• Powered by Roundtable
    Adam Proteau
    Feb 22, 2025, 00:36
    Image

    In 2023, star right winger Mikko Rantanen was central to the competitive blueprint for the Colorado Avalanche. And although Rantanen was dealt to Carolina this season in one of the bigger trades in recent NHL history, he spoke to THN's Ken Campbell in a feature story for the magazine's Dec. 1, 2023 edition:

    RANTANEN AND RAVING

    By Ken Campbell

    "Hi, it's Mikko. Sorry for calling you on Thanksgiving. I know I was supposed to call you a couple of times. Sorry about that…” He apparently isn’t aware that Canadians celebrate Thanksgiving in the middle of October and not late November, but that’s cool. And understandable. What sticks with you is how there are absolutely no airs, no sense that the receiver of the call should be honored that an NHL (super?) star would even consider ringing him back.

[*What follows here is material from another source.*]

Computed values

When rhombohedral ScLa2InO6 (R3) is calculated with MACE-MPA-0 (machine-learned potential), the incompressibility is 98 GPa. When cubic BaTiO3 (Pm-3m) (external pressure of 4 GPa) is calculated with PBEsol, the incompressibility is 198 GPa. As measured, BaTiO3 (cubic perovskite, Pm-3m) at ambient pressure has a bulk modulus of 200 GPa. When rhombohedral BiRuO3 (R3c) is calculated with SevenNet-l3i5 (machine-learned potential), the incompressibility is 138 GPa. When tetragonal KLaZr2O6 (P4/mmm) is calculated with MACE-MPA-0 (machine-learned potential), the incompressibility is 164 GPa. We ran optB88-vdW on CuAu-type NaBi and found that its incompressibility is 29 GPa. We ran r2SCAN on Ag and found that its incompressibility is 105 GPa. In the lab, Ag (Fm-3m) shows a bulk modulus of 100.7 GPa (300 K). When monoclinic Ag2PbSnS4 (C2/m) is calculated with PET-OMat-S (machine-learned potential), the incompressibility is 59 GPa. We ran PBEsol on cubic HfN (Fm-3m) (fixed TiN cell) and found that its incompressibility is 653 GPa. When unstrained HfN (rock salt, Fm-3m) is measured, the bulk modulus is 306 GPa (from single-crystal elastic constants). When SiGe (P63/mmc) is calculated with optB88-vdW, the incompressibility is 60 GPa. We ran MACE-MPA-0 (machine-learned potential) on trigonal GaAl5N3As3 (P3m1) and found that its incompressibility is 106 GPa. We ran SevenNet-0 (machine-learned potential) on orthorhombic CoPdF4 (Cmmm) and found that its incompressibility is 98 GPa. We ran PBE on monoclinic Pb2ZrSnO6 (Cm) and found that its incompressibility is 116 GPa. When tetragonal Cu2CrSnS4 (I-42m) is calculated with MACE-MPA-0 (machine-learned potential) (remark: doubtful: it relaxed to a cell whose proportions differ from the given one's by over 8%), the incompressibility is 61 GPa. We ran PBEsol on trigonal Ga2AlSb3 (P3m1) and found that its incompressibility is 53 GPa. We ran PBE on trigonal SiC (P3m1) and found that its incompressibility is 214 GPa. In the lab, SiC (cubic, F-43m) shows a bulk modulus of 225 GPa. We ran PET-OMat-S (machine-learned potential) on hexagonal KHgCO3F (P-6m2) and found that its incompressibility is 52 GPa. When tetragonal BaZnBiF (P4/nmm) is calculated with PET-MAD-S 1.6+D3(BJ) (machine-learned potential) (remark: doubtful: the cell is unstable against strain in DFT), the incompressibility is 40 GPa. When rhombohedral ordered Hf0.4Zr0.4Ti0.2N (R-3m) is calculated with PET-OMat-S (machine-learned potential), the incompressibility is 242 GPa. When cubic RbMgF3 is calculated with r2SCAN, the incompressibility is 79 GPa. When wurtzite GaAs (P63mc) is calculated with PBE, the incompressibility is 60 GPa. When GaAs (cubic, F-43m) is measured, the bulk modulus is 75 GPa. We ran r2SCAN on bcc Ta and found that its incompressibility is 200 GPa. In the lab, Ta (Im-3m) shows a bulk modulus of 200 GPa (bcc). When TaMo (Cmmm) is calculated with MACE-MPA-0 (machine-learned potential), the incompressibility is 256 GPa. When hcp Cu (P63/mmc) is calculated with PET-OMat-S (machine-learned potential), the incompressibility is 143 GPa. In experiments on Cu (Fm-3m), the bulk modulus is 139 GPa (single crystal, from elastic constants). When cubic HfPtSi (F-43m) is calculated with r2SCAN, the incompressibility is 172 GPa. We ran MACE-MPA-0 (machine-learned potential) on orthorhombic CoAu2Ag (Pmm2) and found that its incompressibility is 125 GPa. We ran LDA on tetragonal ordered SnS0.5Se0.5 (P4/mmm) (fixed Pb2SSe cell) and found that its incompressibility is 45 GPa. When trigonal ordered Mg0.5Zn0.5O (P3m1) is calculated with MACE-MPA-0 (machine-learned potential), the incompressibility is 126 GPa. When trigonal ordered Ge0.5Sn0.5PbC (P3m1) is calculated with PET-MAD-S 1.6 (machine-learned potential), the incompressibility is 66 GPa. When trigonal CoPd3Cu2Sn6 (P-3m1) is calculated with MACE-MPA-0 (machine-learned potential), the incompressibility is 89 GPa. When monoclinic LaSc5GaN7 (Cm) is calculated with PET-OMat-S+D3(BJ) (machine-learned potential), the incompressibility is 172 GPa. When tetragonal Ga2AlN3 (I-4m2) is calculated with PBEsol, the incompressibility is 193 GPa. When AgZn2InSe4 (Pm) is calculated with PET-MAD-S 1.6 (machine-learned potential), the incompressibility is 52 GPa.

    Yeah, Mikko Rantanen is like that. Even for a country that produces some of the most down-to-earth people in the world, Rantanen stands out. He’s definitely not quiet and reserved, and he speaks easily, though not quite on a Teemu Selanne/Patrik Laine level. But there is a refreshing lack of self-importance surrounding the player they call ‘The Moose’ in Colorado, the one who has no problem occupying the backseat while Nathan MacKinnon and Cale Makar ride shotgun up front. “He walks down the street at home, and everybody knows who he is,” said Rantanen’s agent Robert Hooper. “But he’s almost oblivious to it. He just doesn’t carry himself in that way.”

    And even as Rantanen develops in his late 20s into one of the NHL’s premier and underappreciated offensive producers, the son of a carpenter and a nurse from the tiny town of Nousiainen, 12 miles from Turku in southwest Finland, refuses to allow himself to get all uppity. Even if he is the only Notable Person™ from Nousiainen, according to the town’s Wikipedia page.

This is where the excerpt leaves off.